I've got a corded and a cordless oscillating multi tool, and they're amazing for corners, since the sanding pads for them are triangular with 60° corners.

There are a few drawbacks that will keep you from using it as your default go-to sander though:

  • They have a relatively small surface area.
  • They usually oscillate in a 3° arc, which will be more likely to leave noticeable cross grain scratches than a random orbital sander.
  • They don't have holes for dust collection, but this can be remedied since you can buy a dust collection adapter for many of them.
  • Would also like to point out that the center of the pad moves the least so sanding can be less efficient in the middle of the pad ( At least on mine it is.) – Matt Jun 7 '15 at 1:16
5

It's ok for getting into really tight spaces where a normal mouse sander won't fit, but as Doresoom mentioned, it produces an arc-shaped scratch pattern. Also because of the tool's shape and the tiny surface area of the sanding pad, it can be difficult to keep it oriented flat against a surface.

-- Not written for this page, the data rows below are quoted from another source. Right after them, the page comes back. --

PBEsol predicts that the (010) KCaBrI2 surface (P21/m) (9.1 Å film) has a surface energy of 0.20 J/m2.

Calculated properties

r2SCAN+rVV10 shifted to the HSE06 gap predicts that C22H24Eu2O16 (space group P-1) has a calculated offset of the absorption onset above the band gap of 0.05 eV, a lowest photon energy with direct absorption coefficient α_dir ≥ 10 μm⁻¹ of 5.89 eV, a coefficient of direct absorption for 589 nm light of 0.00 per μm and a photovoltaic efficiency limit of a 0.5 μm film from direct optical transitions of 10.7 %.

Calculated properties

Task: estimate the PET-OMat-S (machine-learned potential) result for Ca₂AuBi (space group No. 225) ((001) in-plane biaxial strain of -2.25%).
Answer: lowest ω_opt(Γ) (< 0 if imaginary) 42.78 cm⁻¹

Q: What does PET-OMAD-S+D3(BJ) (machine-learned potential) give for MgIn₄As₄Se (space group No. 160)?
A: The B_0 is 55 GPa.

Be sure to run the tool at a lower speed (and use a dust collection adapter if possible), otherwise the hook-and-loop sanding pad's hooks will melt.

  • 1
    I didn't think that it would happen but I wrecked a pad by using too much pressure. The paper pulled away from the hook and loop. Made it useless. Thankfully I had other pads and the attachment was still in good shape. – Matt Jun 7 '15 at 1:18
3

Not to suggest that an oscillating multi tool is not good for this type of sanding but small spaces and sanding in corners can mean different things.

Just to have another suggestion for these types of scenarios there are such things as contour sanding blocks/grips that are designed to hold paper to a shape. Depending on how tight your corner is you might have more luck with something like this.

Image from LeeValley

Sure there are commercial products which work well. I find myself wrapping sanding paper around scrap wood all the time albeit mostly for right angles.

1

The tool manufacturers seem to think so, as every one I've owned has came with a sanding pad mounting system.

I've used mine to get into the inside back corners of furniture that I'm stripping / refinishing, it did tolerably well.